=== Selected extract ===
Move {mul,sqr}_add_c{,2} macros from bn_asm.c to bn_local.h.
authorjsing <jsing@openbsd.org>
Fri, 20 Jan 2023 17:26:03 +0000 (17:26 +0000)
committerjsing <jsing@openbsd.org>
Fri, 20 Jan 2023 17:26:03 +0000 (17:26 +0000)
These depend on other macros that are in already in bn_local.h and this
makes them available to other source files. A lot more clean up will be
needed in the future.

Of course x86_64-gcc.c makes use of the same macro names - sprinkle some
undef in there for the time being.

ok tb@

lib/libcrypto/bn/asm/x86_64-gcc.c
lib/libcrypto/bn/bn_asm.c
lib/libcrypto/bn/bn_local.h

index e98ffe4..c6d6239 100644 (file)
@@ -1,4 +1,4 @@
-/* $OpenBSD: x86_64-gcc.c,v 1.7 2022/11/26 16:08:51 tb Exp $ */
+/* $OpenBSD: x86_64-gcc.c,v 1.8 2023/01/20 17:26:03 jsing Exp $ */
 #include "../bn_local.h"
 /*
  * x86_64 BIGNUM accelerator version 0.1, December 2002.
@@ -227,6 +227,11 @@ BN_ULONG bn_sub_words (BN_ULONG *rp, const BN_ULONG *ap, const BN_ULONG *bp,int
 /* sqr_add_c(a,i,c0,c1,c2)  -- c+=a[i]^2 for three word number c=(c2,c1,c0) */
 /* sqr_add_c2(a,i,c0,c1,c2) -- c+=2*a[i]*a[j] for three word number c=(c2,c1,c0) */
 
+#undef mul_add_c
+#undef mul_add_c2
+#undef sqr_add_c
+#undef sqr_add_c2
+
 /*
  * Keep in mind that carrying into high part of multiplication result
  * can not overflow, because it cannot be all-ones.
index e5627cf..8406348 100644 (file)
@@ -1,4 +1,4 @@
-/* $OpenBSD: bn_asm.c,v 1.17 2022/11/30 01:47:19 jsing Exp $ */
+/* $OpenBSD: bn_asm.c,v 1.18 2023/01/20 17:26:03 jsing Exp $ */
 /* Copyright (C) 1995-1998 Eric Young (eay@cryptsoft.com)
  * All rights reserved.
  *
@@ -484,154 +484,6 @@ bn_sub_words(BN_ULONG *r, const BN_ULONG *a, const BN_ULONG *b, int n)

=== What the task requires ===
According to the commit about moving the add_c macros, which file makes use of the same macro names?

=== Data extracts ===
Si 10.445 2.382 11.887
Si 4.953 8.395 11.913
Si 7.609 2.486 11.962
Si 7.642 7.039 12.007
Si 1.971 0.283 12.126
O 7.859 0.892 12.116
O 8.199 10.383 12.092
O 1.958 1.92 12.215
O 0.267 11.834 12.263
O 6.393 7.968 12.496
O 1.689 4.593 12.623
Si 1.153 6.136 12.683
O 5.861 11.193 12.698
Si 11.395 10.636 12.798
O 3.975 9.225 12.891
O 7.865 5.978 13.232
O 11.669 6.157 13.233
O 2.708 11.56 13.209
O 10.634 1.899 13.409
O 0.219 9.416 13.391
O 7.197 2.942 13.477
O 1.893 7.201 13.666
O 10.315 11.315 13.836
Si 3.313 10.259 13.958
F 4.537 6.442 14.119
Si 5.834 11.367 14.319
Si 10.21 0.75 14.44
Si 1.123 8.477 14.355
O 6.082 0.892 14.629
Si 7.302 1.911 14.718
O 9.681 6.985 14.738
Si 8.22 6.303 14.804
Si 11.208 6.551 14.755
O 8.687 1.089 14.886
O 2.276 9.451 14.905
O 4.484 10.79 14.919
O 7.159 10.577 14.955
O 0.983 0.129 15.134
O 7.157 7.49 15.269
O 0.611 3.356 15.43
C 4.984 6.352 15.38
O 0.065 7.759 15.354
F 5.626 5.172 15.472
O 11.402 5.198 15.665
C 5.899 7.571 15.68
F 9.345 9.391 15.83
O 11.051 0.915 15.867
C 0.279 0.57 15.997
C 0.337 4.364 16.008
O 8.238 5.2 15.959
F 4.258 2.729 16.108
O 7.069 2.766 16.091
F 3.945 6.329 16.197
O 5.428 8.547 16.181
C 7.412 10.759 16.256
C 8.651 10.012 16.78
O 6.794 11.464 16.997
C 6.353 2.966 17.145
C 4.92 2.369 17.217
F 1.36 6.113 17.249
F 4.942 1.049 17.293
C 1.071 4.808 17.301
F 2.201 4.127 17.435
F 9.465 10.899 17.37
C 0.777 0.715 17.451
F 2.103 0.767 17.475
Cl 9.654 3.193 17.612
F 8.265 9.125 17.696
F 0.292 1.803 18.049
Mo 8.465 5.098 17.963
Cl 10.056 6.681 17.977
O 6.738 3.664 18.063
F 0.191 11.679 18.142
F 4.302 2.856 18.279
Cl 6.645 6.441 18.273
F 0.31 4.59 18.375
Cl 8.658 4.829 20.224

A slab (C10F15H7O65Si29), relaxed in r2SCAN+rVV10 with the first 34 atoms held:
126
Lattice="12.0481 0 0 -0.1842 12.0409 0 0 0 27.5" pbc="T T F"
H 6.495 8.504 6
H 1.397 2.37 6.221
H 5.891 4.253 6.189
H 11.44 11.547 6.235
O 0.269 11.591 6.618
O 0.771 2.226 6.933
O 8.161 3.645 7.092
H 10.633 4.226 7.212
Si 6.606 3.958 7.436
Si 6.571 8.685 7.449
Si 0.771 0.764 7.654
O 7.192 10.182 7.743
H 2.94 4.14 7.884
Si 9.444 3.98 8.027
O 5.941 2.668 8.148
O 7.549 7.546 8.092
O 5.076 8.57 8.086
O 2.237 0.405 8.21
O 6.488 5.182 8.481
O 9.145 0.083 8.704
O 11.695 0.874 8.784
O 9.067 5.368 8.81
O 3.884 10.753 8.875
O 9.703 2.679 8.951
Si 7.654 6.183 8.968
Si 7.948 10.878 9
Si 3.326 0.06 9.347
Si 10.2 1.178 9.301
Si 4.285 9.267 9.312
O 8.806 9.659 9.647
O 2.968 8.441 9.835
O 6.863 11.426 10.101
O 5.329 9.28 10.562
O 2.308 11.819 10.685
Si 2.992 4.294 9.334
O 2.973 5.888 9.487
O 4.471 1.164 9.659
Si 5.347 2.523 9.653
O 4.369 3.752 9.982
O 1.791 3.571 10.148
O 7.306 6.463 10.515
Si 2.839 7.031 10.589
O 6.537 2.645 10.758
O 10.331 1.099 10.906
Si 9.212 9.479 11.211
O 1.397 6.831 11.314
O 10.701 9.995 11.475
O 11.743 3.272 11.578
O 4.129 7.04 11.586
O 9.045 3.186 11.736
Si 1.314 3.31 11.682
O 9.013 7.969 11.732
Si 7.118 11.484 11.71
Si 10.454 2.373 11.914
Si 7.675 7.081 11.949
Si 4.975 8.398 11.928
Si 7.602 2.473 11.954
Si 2.002 0.292 12.135
O 7.899 0.887 12.073
O 8.209 10.381 12.092
O 1.98 1.924 12.222
O 0.304 11.835 12.302
O 6.416 7.944 12.527
O 1.734 4.595 12.61
Si 1.185 6.119 12.762
Si 11.431 10.618 12.775
O 5.908 11.236 12.766
O 4.011 9.246 12.905
O 8.032 5.915 13
O 2.749 11.585 13.227
O 0.261 9.384 13.335
O 10.681 1.824 13.409
O 7.084 2.874 13.44
O 11.717 6.084 13.386
O 1.916 7.178 13.765
O 10.335 11.255 13.819
Si 3.342 10.274 13.972
Si 10.204 0.687 14.42
Si 1.135 8.492 14.369
Si 5.861 11.398 14.391
O 5.455 5.169 14.472
Si 8.541 5.678 14.499
O 9.169 4.202 14.631
Si 7.324 1.945 14.741
O 6.104 0.904 14.782
O 8.679 1.057 14.823
Si 11.272 6.531 14.894
O 9.68 6.753 14.936
O 2.282 9.479 14.907
O 0.368 3.508 15.023
O 4.511 10.774 14.959
O 7.126 10.53 15.061
O 0.957 0.057 15.314
C 5.97 5.854 15.299
O 0.029 7.854 15.38
H 9.434 3.882 15.516
O 7.282 5.977 15.546
F 5.233 8.046 15.688
O 10.949 0.766 15.908
C 0.271 4.229 15.97
O 11.669 5.39 16.033
F 9.585 9.719 16.034
C 0.128 0.307 16.14
O 7.126 2.818 16.138
F 3.879 6.443 16.233
C 5.156 6.803 16.209
C 7.444 10.696 16.353
F 7.983 8.422 16.717
C 8.49 9.656 16.808
O 9.128 3.209 17.107
O 7.01 11.53 17.09
C 7.933 3.071 17.153
F 1.564 2.756 17.285
C 0.927 3.925 17.334
F 5.619 6.846 17.455
C 0.343 0.024 17.643
F 1.817 4.88 17.627
F 11.677 10.855 17.905
F 1.451 12.03 17.937
F 8.846 9.881 18.063
F 0.013 3.881 18.305
F 6.224 4.221 18.289
F 11.785 0.92 18.421
C 7.122 3.237 18.457
F 6.471 2.111 18.742
F 7.92 3.552 19.465

A slab (C10Cl5F15H7MoO65Si29, net moment 1 μB), relaxed in r2SCAN+rVV10 with the first 34 atoms held:
132
Lattice="12.0481 0 0 -0.1842 12.0409 0 0 0 27.5" pbc="T T F"
H 6.495 8.504 6
H 1.397 2.37 6.221
H 5.891 4.253 6.189
H 11.44 11.547 6.235
O 0.269 11.591 6.618
O 0.771 2.226 6.933
O 8.161 3.645 7.092
H 10.633 4.226 7.212
Si 6.606 3.958 7.436
Si 6.571 8.685 7.449
Si 0.771 0.764 7.654
O 7.192 10.182 7.743
H 2.94 4.14 7.884
Si 9.444 3.98 8.027
O 5.941 2.668 8.148
O 7.549 7.546 8.092
O 5.076 8.57 8.086
O 2.237 0.405 8.21
O 6.488 5.182 8.481
O 9.145 0.083 8.704
O 11.695 0.874 8.784
O 9.067 5.368 8.81
O 3.884 10.753 8.875
O 9.703 2.679 8.951
Si 7.654 6.183 8.968
Si 7.948 10.878 9
Si 3.326 0.06 9.347
Si 10.2 1.178 9.301
Si 4.285 9.267 9.312
O 8.806 9.659 9.647
O 2.968 8.441 9.835
O 6.863 11.426 10.101
O 5.329 9.28 10.562
O 2.308 11.819 10.685
Si 2.991 4.297 9.333
O 2.961 5.892 9.477
O 4.474 1.167 9.662
Si 5.355 2.526 9.671
O 4.37 3.756 9.98
O 1.786 3.586 10.155
O 7.31 6.446 10.522
Si 2.839 7.026 10.59
O 6.507 2.651 10.835
O 10.319 1.09 10.905
Si 9.233 9.472 11.2
O 1.411 6.809 11.34
O 10.734 9.969 11.436
O 11.728 3.264 11.579
O 4.143 7.025 11.568
Si 1.302 3.306 11.681
O 9.012 7.966 11.719
Si 7.131 11.462 11.709
O 9.031 3.172 11.777
Si 10.444 2.357 11.919
Si 7.652 7.108 11.944
Si 4.958 8.399 11.914
Si 7.589 2.459 12.029
Si 2.027 0.292 12.142
O 7.873 0.871 12.105
O 8.264 10.402 12.085
O 1.965 1.919 12.21
O 0.348 11.79 12.314
O 6.414 8.011 12.492
O 1.717 4.569 12.642
Si 11.471 10.563 12.743
Si 1.201 6.104 12.796
O 5.93 11.15 12.756
O 3.951 9.225 12.864
O 7.94 6.004 13.083
O 2.816 11.615 13.219
O 0.28 9.305 13.281
O 10.68 1.79 13.403
O 11.742 6.07 13.445
O 7.186 2.811 13.576
O 1.954 7.165 13.783
O 10.415 11.2 13.818
Si 3.355 10.275 13.948
F 3.972 2.585 14.197
Si 10.298 0.63 14.43
O 5.162 5.013 14.367
Si 1.164 8.483 14.362
Si 5.919 11.274 14.384
Si 8.303 6.159 14.642
O 6.195 0.769 14.803
Si 7.417 1.807 14.83
O 9.683 6.987 14.82
O 8.779 0.934 14.887
Si 11.234 6.608 14.9
O 2.258 9.534 14.885
O 4.56 10.659 14.939
O 7.234 10.453 15.015
O 1.201 0.526 15.17
O 8.436 4.684 15.238
O 11.948 3.486 15.265
C 3.885 3.238 15.352
C 4.87 4.437 15.375
O 0.078 7.866 15.402
F 2.639 3.742 15.456
Cl 6.891 7.332 15.576
O 11.113 0.69 15.874
F 9.547 9.563 15.895
C 0.359 0.426 16.015
H 8.901 4.489 16.063
O 11.4 5.5 16.122
C 11.903 4.267 16.163
O 7.226 2.476 16.334
F 4.072 2.384 16.354
C 7.35 10.437 16.351
O 5.288 4.702 16.599
Cl 3.617 6.995 16.577
C 8.728 9.958 16.866
O 6.519 10.804 17.127
O 9.243 2.995 17.2
C 8.105 2.627 17.313
F 0.288 10.545 17.32
C 0.486 11.877 17.408
F 9.301 10.988 17.506
F 0.929 2.764 17.643
C 0.42 3.991 17.576
F 1.937 0.051 17.739
F 8.582 8.96 17.738
F 1.404 4.869 17.836
Mo 5.213 6.106 17.942
F 11.927 0.309 18.367
Cl 7.386 5.519 18.394
F 11.536 4.127 18.516
C 7.515 2.202 18.679
F 7.62 0.871 18.772
F 6.227 2.532 18.794
Cl 5.621 8.164 18.757
Cl 4.091 5.207 19.588
F 8.196 2.751 19.677

A slab (C8ClF12H7O63Si29), relaxed in r2SCAN+rVV10 with the first 34 atoms held:
120
Lattice="12.0481 0 0 -0.1842 12.0409 0 0 0 27.5" pbc="T T F"
H 6.495 8.504 6
H 1.397 2.37 6.221
H 5.891 4.253 6.189
H 11.44 11.547 6.235
O 0.269 11.591 6.618
O 0.771 2.226 6.933
O 8.161 3.645 7.092
H 10.633 4.226 7.212
Si 6.606 3.958 7.436
Si 6.571 8.685 7.449
Si 0.771 0.764 7.654
O 7.192 10.182 7.743
H 2.94 4.14 7.884
Si 9.444 3.98 8.027
O 5.941 2.668 8.148
O 7.549 7.546 8.092
O 5.076 8.57 8.086
O 2.237 0.405 8.21
O 6.488 5.182 8.481
O 9.145 0.083 8.704
O 11.695 0.874 8.784
O 9.067 5.368 8.81
O 3.884 10.753 8.875
O 9.703 2.679 8.951
Si 7.654 6.183 8.968
Si 7.948 10.878 9
Si 3.326 0.06 9.347
Si 10.2 1.178 9.301
Si 4.285 9.267 9.312
O 8.806 9.659 9.647
O 2.968 8.441 9.835
O 6.863 11.426 10.101
O 5.329 9.28 10.562
O 2.308 11.819 10.685
Si 2.986 4.293 9.334
O 2.957 5.886 9.488
O 4.47 1.167 9.659
Si 5.346 2.526 9.656
O 4.366 3.756 9.981
O 1.787 3.563 10.148
O 7.305 6.465 10.514
Si 2.837 7.031 10.59
O 6.524 2.654 10.776
O 10.321 1.096 10.907
Si 9.221 9.474 11.206
O 1.398 6.837 11.324
O 10.716 9.979 11.455
O 11.736 3.266 11.577
O 4.136 7.031 11.577
O 9.035 3.175 11.748
Si 1.307 3.306 11.682
O 9.013 7.967 11.731
Si 7.121 11.472 11.711
Si 10.448 2.366 11.92
Si 4.974 8.395 11.924
Si 7.589 2.472 11.974
Si 7.673 7.081 11.952
Si 2.008 0.29 12.138
O 7.869 0.885 12.09
O 8.237 10.394 12.087
O 1.979 1.922 12.225
O 0.313 11.824 12.291
O 6.416 7.955 12.519
O 1.729 4.592 12.608
Si 1.179 6.117 12.768
Si 11.443 10.603 12.756
O 5.92 11.181 12.766
O 3.989 9.23 12.891
O 8.011 5.908 12.997
O 2.766 11.586 13.224
O 0.275 9.368 13.311
O 10.686 1.811 13.41
O 11.713 6.087 13.386
O 7.081 2.87 13.472
O 1.919 7.165 13.779
O 10.353 11.238 13.804
Si 3.341 10.265 13.964
Si 10.22 0.664 14.416
Si 1.134 8.486 14.365
Si 5.877 11.347 14.391
Si 8.524 5.691 14.507
O 9.213 4.234 14.597
O 6.114 0.859 14.758
O 8.693 1.024 14.819
Si 7.331 1.903 14.752
Si 11.246 6.549 14.885
O 9.66 6.8 14.892
O 2.272 9.484 14.903
O 0.32 3.538 15.046
O 4.525 10.722 14.956
O 7.146 10.496 15.073
O 1.001 0.167 15.237
O 0.019 7.863 15.372
H 9.423 3.881 15.485
Cl 6.958 5.921 15.772
O 10.968 0.714 15.905
C 0.178 4.241 16.001
O 11.613 5.421 16.049
F 9.574 9.696 15.965
C 0.17 0.292 16.089
O 7.132 2.721 16.176
C 7.444 10.695 16.367
C 8.571 9.755 16.851
F 8.086 8.519 17.019
C 7.958 3.05 17.15
O 9.147 3.223 17.057
O 6.925 11.486 17.096
F 1.314 2.684 17.364
C 0.737 3.886 17.398
C 0.239 11.894 17.548
F -0.102 10.593 17.63
F 1.663 4.788 17.748
F 1.523 12.009 17.857
F 9.054 10.186 18.008
F 6.092 3.914 18.337
F 11.826 3.878 18.321
F 11.742 0.534 18.427
C 7.209 3.198 18.494
F 6.878 1.984 18.943
F 7.983 3.797 19.388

=== Answer space ===
x86_64-gcc.c